I have read here and there that improper shutdown can cause the uSD card to get corrupted causing the device not to be able to boot up again. I don't know if this applies to nand flash as well. I am new to embedded Linux and need to get this sorted out before I keep going down this so far wonderful new road.
In other words lets say I created a headless product that controls a doorway latch. It had an RF ID tag reader to let people in and out. A storm comes through and the power goes out. Since my device did not have time to properly shutdown do I run the risk of it not starting back up when the power comes back on because the storage media got corrupted ? I dont mind if I had say log files open that got corrupted, I just need to make sure the system will boot back up again. I can't have a bricked unit.
If this is true, is there a way around this other than using a UPS or battery ?
I would think there just has to be. Who would sell a product knowing that it could be bricked because either the user yanked the battery while it was on, or did not install it on a UPS. Would any of you pay thousands of dollars for a 60" TV that had the risk of not starting back up because the power glitched. Most of us do not have our TV on a ups.

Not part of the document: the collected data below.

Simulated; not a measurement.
{"formula": "C7H5KOS", "space_group": "C2/c", "property": "spin–orbit splittings at the band edges", "method": {"name": "r²SCAN with spin–orbit coupling", "program": "dft", "known_error": "In our tests on 11 semiconductors with no atom heavier than tellurium, r²SCAN's split-off energies were typically 5% under the measured ones (in Carrier and Wei, arXiv:cond-mat/0403409), while its gaps are usually too narrow, and its spin splittings have had only one test against measurement (Sakano et al., arXiv:1205.3005)."}, "notes": ["The bands, and so the gap, were made self-consistent with spin–orbit coupling, with no atom moved.", "The crystal has an inversion, which with time reversal keeps every level twofold, so no band's spins are split.", "Coordinates of k are in the reciprocal axes of the conventional cell.", "The remaining notes are on the crystal's structure and ground state.", "The gap in r²SCAN+rVV10 is typically 20 to 30% too narrow, by our tests."], "structure": {"cell": {"a": 30.821, "b": 4.013, "c": 11.699, "beta": 98.32}, "sites": [["K", "8f", 0.0409, 0.1399, 0.1361], ["H", "8f", 0.1144, 0.4316, 0.7409], ["H", "8f", 0.1514, 0.0906, 0.5675], ["H", "8f", 0.1844, 0.4027, 0.1803], ["H", "8f", 0.2228, 0.0669, 1.0094], ["H", "8f", 0.2395, 0.087, 0.3149], ["C", "8f", 0.0861, 0.4291, 0.4501], ["C", "8f", 0.1281, 0.3371, 0.4079], ["C", "8f", 0.1377, 0.4236, 0.2989], ["C", "8f", 0.1592, 0.1586, 0.4831], ["C", "8f", 0.1775, 0.3322, 0.2654], ["C", "8f", 0.199, 0.0702, 0.45], ["C", "8f", 0.2083, 0.1563, 0.3409], ["O", "8f", 0.0819, 0.3536, 0.551], ["S", "8f", 0.0451, 0.3681, 0.8594]], "relaxed_in": "r²SCAN+rVV10", "starting_structure": "a measured one from the Crystallography Open Database"}, "values": {"r²SCAN_gap_without_the_coupling_eV": 2.62, "r²SCAN_gap_with_the_coupling_eV": 2.62, "valence_top_at": "zone-boundary point k = (0.5, 0.5, 0)", "conduction_bottom_at": "zone-boundary point k = (1, 0, 0)", "valence_spin_splitting_meV": 0, "valence_spin_splitting_coefficient_α_eV_Å": 0, "conduction_spin_splitting_meV": 0, "conduction_spin_splitting_coefficient_α_eV_Å": 0}, "ground_state": {"method": "r²SCAN+rVV10", "program": "dft", "energy_above_hull_meV_per_atom": 159, "magnetic_order": "none"}, "notes_on_the_results": {"notes": ["Without the coupling, neither edge is a threefold level that lies clear of the other bands, so no split-off energy is given.", "The remaining notes are on the crystal's structure and ground state.", "Its volume ends 5% smaller than in the measured structure from which it began. The calculation leaves out thermal and zero-point expansion."]}, "run_times": {"this_property": ["r²SCAN single point, 2 runs (60 atoms): 10 s (20 k-points) and 17 s (60 k-points) on 16 vCPUs (AMD EPYC).", "r²SCAN single point with band energies, 2 runs (60 atoms, 20 k-points): 14 s (bands at 13 k-points) and 17 s (bands at 29 k-points) on 16 vCPUs (AMD EPYC).", "r²SCAN+SOC single point with band energies (60 atoms, 20 k-points, with a search for the band edges over many further k-points): 59 s on 16 vCPUs (AMD EPYC).", "Together these used 31 vCPU-minutes."]}}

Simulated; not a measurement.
{"formula": "KGdCdTe3", "space_group": "Cmcm", "property": "electric field gradients and quadrupole couplings", "method": {"name": "r²SCAN+rVV10", "program": "dft", "known_error": "In our tests on 74 crystals, none a known magnet or with a U, 83 quadrupole couplings lay typically 10% from the measured ones, but small ones can be far off, and in four salts with nearly degenerate d orbitals Fe's Mössbauer splittings were mostly 1.6 to 3 times too large."}, "notes": ["The gradients are for atoms at rest. Vzz is the tensor's principal value of largest size. A coupling is the size of eQVzz/h, for the isotope's tabulated quadrupole moment Q (Stone, IAEA, INDC(NDS)-0833, 2021). A site's number counts its element's sites in the structure's order.", "Spin–orbit coupling is left out, which can move the gradients at and beside Gd and Te. In our tests it moved some heavy elements' by next to nothing, and Bi's in Bi₂Se₃ by over half.", "The gradient at Gd is less sure than the known error says: in our tests on three metals, Gd's was 0.4 to 1.6 times the measured one.", "The gradients are those of the magnetic state, whose order, uneven filling of the orbitals or slight distortion can give a site a gradient or an asymmetry that the structure's symmetry forbids. Where it makes a site's atoms differ, the largest is given. An NQR line leaves out the hyperfine field of that order, which would split it.", "The remaining notes are on the crystal's structure and ground state.", "The gap in r²SCAN+rVV10 is typically 20 to 30% too narrow, by our tests.", "With spin–orbit coupling a gap in r²SCAN+rVV10 is usually too narrow, so it needn't be nearer the real one than the gap without.", "r²SCAN+rVV10 can choose the wrong magnetic order, or give one to a crystal that really has none."], "caution": "Some of these results are doubtful; see the notes after them.", "structure": {"cell": {"a": 4.486, "b": 15.489, "c": 11.783}, "sites": [["K", "4c", 0, 0.2451, 0.25], ["Gd", "4a", 0, 0, 0], ["Cd", "4c", 0, 0.5357, 0.25], ["Te", "4c", 0, 0.9221, 0.25], ["Te", "8f", 0, 0.365, 0.5527]], "relaxed_in": "r²SCAN+rVV10", "starting_structure": "a calculated one from the Alexandria database"}, "values": {"sites": {"K": {"Vzz_1e21_V_per_m2": 0.3, "asymmetry": 0.88, "Vzz_axis": "along b", "isotope": "39K", "quadrupole_coupling_size_MHz": 0.443, "highest_NQR_line_MHz": 0.248}, "Gd": {"Vzz_1e21_V_per_m2": 8.32, "asymmetry": 0.08, "isotope": "155Gd", "quadrupole_coupling_size_MHz": 255, "highest_NQR_line_MHz": 128}, "Cd": {"Vzz_1e21_V_per_m2": -4.72, "asymmetry": 0.57}, "Te1": {"Vzz_1e21_V_per_m2": -13.3, "asymmetry": 0.77}, "Te2": {"Vzz_1e21_V_per_m2": 24.9, "asymmetry": 0.09}}}, "ground_state": {"method": "r²SCAN+rVV10", "program": "dft", "energy_above_hull_meV_per_atom": 18, "magnetic_order": "antiferromagnetic"}, "notes_on_the_results": {"notes": ["Where the asymmetry is near 1, Vzz's sign and axis say little.", "The remaining notes are on the crystal's structure and ground state.", "The ground state's band edges weren't searched for again with spin–orbit coupling, so its gap with that may be too wide."]}, "run_times": {"this_property": ["r²SCAN+rVV10 single point with electric field gradients (24 atoms, 72 k-points, spin-polarised): 4.0 min on 16 vCPUs (Intel Xeon)."]}}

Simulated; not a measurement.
{"formula": "Sc2RuGaC", "space_group": "P4/mmm", "property": "orbital make-up of the electronic states", "method": {"name": "r²SCAN, with Löwdin's projections of the states", "program": "our DFT code", "known_error": "In our tests on 61 crystals, our DFT code and VASP agreed within 0.05 eV on a centre and 1 point on a share nine times in ten, but another choice of orbitals often changes a share by 10 to 60% of itself, and typically moves a centre by 0.1 eV, or by 0.3 for an early metal's d and 0.7 for a metal's p."}, "notes": ["Our DFT code projects the states on free atoms' orbitals, made orthogonal by Löwdin's method, and our own script averages over energy, so counts and shares are approximate.", "A shell's centre is the mean energy of the middle 80% of its filled states, over all its element's atoms, and its marks are the means around their 10% and 90% points. Its count includes its share of the bonds, so a formally empty shell has one too.", "Energies are from the Fermi level, and states are counted down to −12 eV, or −17 for Sc 3d, Ga 4s, Ga 4p and C 2p. A shell may have gaps between its marks, so its centre is a mean and needn't be a level. Weight in a distant band can pull a mark far out, and the centre too.", "Densities of states are of both spins, and are converged to about 5%, except beside narrow peaks and in dips. Those at the Fermi level are averaged over about 0.1 eV, so beside a steep edge they take in its tail.", "The rest of the states lies in shells that aren't named, such as most elements' outer s, or in no orbital, as between the atoms. Most metals' empty p shells aren't projected on, so their neighbours' counts and shares take in part of that weight.", "The d shell of Sc is wide enough to take in part of the neighbours' states, so its weight in the filled states and at the Fermi level can be too high."], "structure": {"cell": {"a": 4.512, "c": 3.889}, "sites": [["Sc", "2e", 0, 0.5, 0.5], ["Ru", "1a", 0, 0, 0], ["Ga", "1c", 0.5, 0.5, 0], ["C", "1b", 0, 0, 0.5]], "relaxed_in": "r²SCAN", "starting_structure": "a calculated one from the Alexandria database"}, "values": {"filled_shells": {"Sc 3d": {"electrons_per_atom": 1.8, "centre_eV": -2.6, "lower_mark_eV": -7.1, "upper_mark_eV": -0.5}, "Ru 4d": {"electrons_per_atom": 7.0, "centre_eV": -2.87, "lower_mark_eV": -5.6, "upper_mark_eV": -1.1}, "Ga 4s": {"electrons_per_atom": 1.3, "centre_eV": -6.78, "lower_mark_eV": -7.6, "upper_mark_eV": -3.8}, "Ga 4p": {"electrons_per_atom": 2.5, "centre_eV": -2.47, "lower_mark_eV": -4.5, "upper_mark_eV": -0.9}, "C 2p": {"electrons_per_atom": 3.3, "centre_eV": -4.17, "lower_mark_eV": -6.2, "upper_mark_eV": -1.8}}, "states_at_the_fermi_level_per_eV_per_atom": 0.48, "mean_states_per_eV_per_atom_in_ranges_from_the_fermi_level": {"−1.5 to 0 eV": 0.35, "−0.3 to 0 eV": 0.5, "0 to 0.3 eV": 0.5, "0 to 1.5 eV": 0.79}, "shares_at_the_fermi_level_percent": {"Sc 3d": 40, "Ru 4d": 32, "Ga 4p": 13, "C 2p": 7, "Ga 4s": 3, "the rest": 4}, "states_at_the_fermi_level_per_eV_per_atom_of_its_element": {"Sc 3d": 0.48, "Ru 4d": 0.77, "Ga 4s": 0.065, "Ga 4p": 0.32, "C 2p": 0.16}}, "ground_state": {"method": "r²SCAN", "program": "our DFT code", "energy_above_hull_meV_per_atom": 66, "magnetic_order": "none"}, "notes_on_the_results": {"notes": ["Within 1.5 eV of the Fermi level the density of states, per eV and atom and averaged over about 0.1 eV, is highest (1.63) at +1.30 eV. Within 1.5 eV of the Fermi level it is lowest (0.21) at −0.75 eV."]}, "run_times": {"this_property": ["Our DFT code, r²SCAN single point with density of states (5 atoms, 576 k-points, 3,825-point k-mesh for the density of states): 29 s on 4 vCPUs (AMD EPYC)."]}}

With these thoughts in mind what are these manufacturers doing to keep their product from being bricked.
Good luck with that...
1. I would NEVER lay the security or the access permission only into the hands of a system, that has never been tested under these conditions or even in this application.
2. I would create some kind of redundacy. Think about a car: you might have a remote opening key, but you always have the possibility to open up your car with the "normal" key or something else. A parallel emergency system is absolutly essential.
3. UPS is indispensable. Think about the case of a power cut-off: you (or better: your system) will have to be able to operate at least until you switched over to your emergency locking system. This will give you additional time to shut down your Cubie in a safe way.
In my application (network file server) I have a UPS similar to the battery if a laptop. From my POV a UPS can be seen exactly like that... Now I monitor the battery state-of-charge continously. If it is getting empty, a regular shutdown is forced and everything is fine.